=== THE TASK ===
Find the line in the entries below that contains "[hybrid DFT (HSE06)] TiSn2O4". Repeat it exactly, and every line after it through the line that contains "[DFT (PBEsol)] NiCuK2F6".

=== TASK MATERIAL ===

Calculated properties

[DFT (r2SCAN)] SnHfS2Te2 (Cm), neutral Sn vacancy defect (next to 2 S and 4 Te), 36-atom cell (remark: doubtful: the average over energy may be far from the value at the Fermi level itself, and can even change the other way): density of states within about 0.4 eV of the Fermi level = 0.213 states/eV per atom
[MACE-MPA-0 (machine-learned potential)] GaSc3O (Cmcm): volume = 16.9 Å³ per atom
[PET-MAD-S 1.6 (machine-learned potential)] AuCaAs (P31m), substitutional S on the As site (next to 3 Au and 6 Ca), 1 in 9: substitution energy = -0.97 eV
[DFT (PBEsol)] GaIn2Sc2N5 (Immm), (010) slab, 9.1 Å film: surface energy = 0.97 J/m²
[r²SCAN+SOC] V2Ta2C3 (C2/m), (001) slab, 5.0 Å film (remark: doubtful: it includes the strain energy of another functional's geometry): surface energy = 2.42 J/m²
[DFT (r2SCAN)] Sr2PdCuAs2 (P-6m2), neutral As-on-Cu antisite, 24-atom cell: mean outward shift of the defect site's first shell of neighbours = 0.232 Å, largest shift of a host atom = 0.232 Å
[PET-OMat-S (machine-learned potential)] GaK (Pnma), neutral H at an interstitial site, 32-atom cell, Ga-rich: formation energy = 0.01 eV
[hybrid DFT (HSE06)] Rh5MoV4 (P4/mmm): density of states within about 0.4 eV of the Fermi level = 0.746 states/eV per atom, shear modulus (Hill average) = 106.5 GPa, Young's modulus (Hill average) = 283.1 GPa, elastic constant C11 = 469.6 GPa, elastic constant C12 = 168.8 GPa, elastic constant C13 = 188.7 GPa
[vdW-DF2] CaGa4O7 (C2/c), Cu substituting for Ga (site 2 of 2), 1 in 8: net spin moment of the cell = 2 μB, largest spin moment on one atom = 0.875 μB
[GAM] Zr4CN3 (P-1), Cl substituting for C, 1 in 4 (remark: doubtful: it includes the strain energy of another functional's geometry): substitution energy = 1.39 eV
[PET-OMAD-S (machine-learned potential)] Al2AgLiSe4 (I-4): elastic constant C44 = 23.69 GPa, Poisson's ratio (Hill average) = 0.335, longitudinal speed of sound in a polycrystal = 4.052 km/s, transverse speed of sound in a polycrystal = 2.020 km/s, elastic Debye temperature = 235.8 K
[DFT (r2SCAN)] Mg3Ga2Al (Ibam): density of states within about 0.4 eV of the Fermi level = 0.295 states/eV per atom
[optB88-vdW] Zn4Rh2Mg3 (C2/m), (001) slab, 7.7 Å film: density of states within about 0.2 eV of the Fermi level = 0.393 states/eV per atom
[hybrid DFT (HSE06)] TiSn2O4 (P42/mbc), substitutional As on the Sn site, 1 in 8 (remark: doubtful: a hybrid seldom loses a moment, so this one has probably kept a false state from its start): calculated widest gap near the Fermi level = 0.605 eV, calculated gap between filled and empty levels = 0.000 eV, net spin moment of the cell = 0.000 μB, largest spin moment on one atom = 0.190 μB; vs experimental value: undoped TiSn2O4 (P42/mbc): band gap = 1.5 eV (powder, surface photovoltage spectroscopy)
[DFT (PBEsol)] NiCuK2F6 (I4/mmm), substitutional Ca on the K site, 1 in 6: lattice constant a = 5.662 Å, lattice constant c = 8.002 Å, mean distance from the doped site to its 12 nearest neighbours = 2.726 Å, change in volume per atom = 0.958 %
[TM] RhHfSi (Pnma): volume = 15.4 Å³ per atom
Calculated properties

Pd$_2$Ag$_2$Al [I4/mmm, tetragonal], (110) slab, 4.1-Å-thick slab; MS0 (remark: doubtful: it includes the strain energy of another functional's geometry); surface energy: 1.34 J m⁻²
Sn$_2$Ge$_5$ [P$\bar{1}$, triclinic], silicon at the germanium position (site 2 of 5), 1 out of 20; optB86b-vdW; density of states within about 0.4 eV of the Fermi energy: 0.085 states/eV per atom
Sc$_4$MoAl$_3$ [Fmmm, orthorhombic]; r2SCAN (remark: doubtful: the average over energy may be far from the value at the Fermi level itself, and can even change the other way); density of states within about 0.4 eV of the Fermi energy: 0.574 states/eV per atom
NaBGeO4 [I-4], (100) surface, 4.8 Å film; HSE06; computed band-gap energy: 5.94 eV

| Formula | System | Theory | Remark | Mo 3d5/2 binding energy (referenced to the Fermi level, calibrated to one measured line) [eV] | ΔEB(Mo 3d5/2) relative to the substrate line [eV] |
|---|---|---|---|---|---|
| bare Mo(110) | surface Mo atom (bonded to 2 H and 10 Mo; 0.1 Å above the adsorbate-free surface's top heavy atom) beside intact adsorbed H2, coverage 0.89 per nm² | RPBE ΔSCF on r2SCAN+rVV10 geometries | at best metastable, as a reacted form is lower | 227.56 | -0.34 |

First-principles data

## amorphous SiO₂ after drying, with 1.4 free OH/nm² and exposed, strained Si centers, C atom (in C4H10Ga; bonded to 2 H, C and Ga; one of 2 alike) of reacted GaEt3 (split into C4H10Ga (on O) and C2H5 (on Si)), 0.69 nm⁻² coverage
PBEsol ΔSCF on r2SCAN+rVV10 geometries results
remark: not checked against measurements; one small patch, and a learned potential made the glass; the surface is metastable, as it has a lower form; other products may be lower
core-level C 1s binding-energy shift (relative to C bonded to 2 H, C and Ga in gaseous GaEt3): 0.04 eV

## clean Ru(0001), C atom (bonded to 3 H and N) of intact adsorbed MeNH2, 0.99 nm⁻² coverage
r2SCAN ΔSCF on r2SCAN+rVV10 geometries results
remark: not checked against measurements
core-level C 1s binding-energy shift (relative to C bonded to 3 H and N in gaseous MeNH2, after adding the adsorbate-free surface's work function): -0.86 eV
initial-state part of the C 1s shift (relative to C bonded to 3 H and N in gaseous MeNH2, after adding the adsorbate-free surface's work function): 1.79 eV
final-state (screening) part of the C 1s shift (relative to C bonded to 3 H and N in gaseous MeNH2, after adding the adsorbate-free surface's work function): -2.65 eV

DFT results

rSCAN predicts that RhV2 (space group Fd-3m, No. 227) has a cell volume per atom of 13.2 Å^3/atom.
HSE06 predicts that SrMoF6 (space group P312) has a cell volume per atom of 17.3 Å^3/atom.
PBEsol predicts that TlLiNa2I4 (space group Cmmm, No. 65) (-1% isotropic strain within the (010) plane) has a cell volume per atom of 32.5 Å^3/atom.
MACE-MPA-0+D3(BJ) (machine-learned potential) gives Ca2O2BrCl (space group C2/m) a cell volume per atom of 20.6 Å^3/atom.
PBEsol predicts that GaLiCl4 (space group I-4, No. 82) (remark: doubtful: two programs disagree under PBEsol) has a cell volume per atom of 27.1 Å^3/atom.
In experiments on unstrained TaB2 (P6/mmm), the volume is 8.98 Å³/atom (diffraction). r²SCAN predicts that AlB2-type TaB2 (space group P6/mmm) (-2% uniaxial strain along [11-20]) has a cell volume per atom of 9.0 Å^3/atom.
vdW-DF2 gives K2SCl4 (space group I4/mmm, No. 139) a cell volume per atom of 30.0 Å^3/atom.
PBEsol predicts that AlTiHf2C4 (space group Pmmm, No. 47) has a cell volume per atom of 11.2 Å^3/atom.
AM05 gives SnGe2Si6C (space group Cm, No. 8) a cell volume per atom of 19.8 Å^3/atom.
PBEsol predicts that IrRuMoO6 (space group P3m1, No. 156) (+1% isotropic strain within the (0001) plane) has a cell volume per atom of 9.6 Å^3/atom.
PET-OMAD-S (machine-learned potential) gives NbMo2Al9 (space group Fmmm) a cell volume per atom of 15.1 Å^3/atom.
r²SCAN predicts that Li2LaNaCl6 (space group R3, No. 146) has a cell volume per atom of 24.0 Å^3/atom.
PET-OMAD-S (machine-learned potential) gives AlY2LaN (space group P4/mmm, No. 123) a cell volume per atom of 22.8 Å^3/atom.
MACE-MPA-0 (machine-learned potential) predicts that AsInO3 (space group Pna2_1, No. 33) has a cell volume per atom of 13.6 Å^3/atom.
PBEsol gives CdCaBaTe3 (space group Cmcm, No. 63) a cell volume per atom of 33.1 Å^3/atom.
PBEsol predicts that Zn4SSe2Te (space group Pmm2, No. 25) has a cell volume per atom of 22.8 Å^3/atom.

Task: estimate the r²SCAN result for the (131) facet of C3TiV2 (#12).
Answer: WF 4.0 eV

Task: estimate the r²SCAN result for the (011) facet of Fe6Ga6Hf (#71).
Answer: WF 4.2 eV

Q: What does r²SCAN give for the (112) facet of AlGd2Ni2 (#71)?
A: The WF is 3.4 eV.

Q: What does r²SCAN give for the (105) facet of As2Pd2Sr (#139)?
A: The WF is 3.3 eV.

Q: What does r²SCAN give for the (100) facet of Co2InZr2 (#127)?
A: The WF is 3.7 eV.

Task: estimate the r²SCAN result for the (331) facet of InReZr2 (#225).
Answer: WF 4.0 eV

Q: What does r²SCAN give for the (101) surface of Ti6Ge5 (Ibam)?
A: The WF is 4.1 eV.

Task: estimate the r²SCAN result for the (10-1) surface of Fe6Ga (C2/m).
Answer: WF 4.1 eV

=== REPLY TO THE EXERCISE ===
[hybrid DFT (HSE06)] TiSn2O4 (P42/mbc), substitutional As on the Sn site, 1 in 8 (remark: doubtful: a hybrid seldom loses a moment, so this one has probably kept a false state from its start): calculated widest gap near the Fermi level = 0.605 eV, calculated gap between filled and empty levels = 0.000 eV, net spin moment of the cell = 0.000 μB, largest spin moment on one atom = 0.190 μB; vs experimental value: undoped TiSn2O4 (P42/mbc): band gap = 1.5 eV (powder, surface photovoltage spectroscopy)
[DFT (PBEsol)] NiCuK2F6 (I4/mmm), substitutional Ca on the K site, 1 in 6: lattice constant a = 5.662 Å, lattice constant c = 8.002 Å, mean distance from the doped site to its 12 nearest neighbours = 2.726 Å, change in volume per atom = 0.958 %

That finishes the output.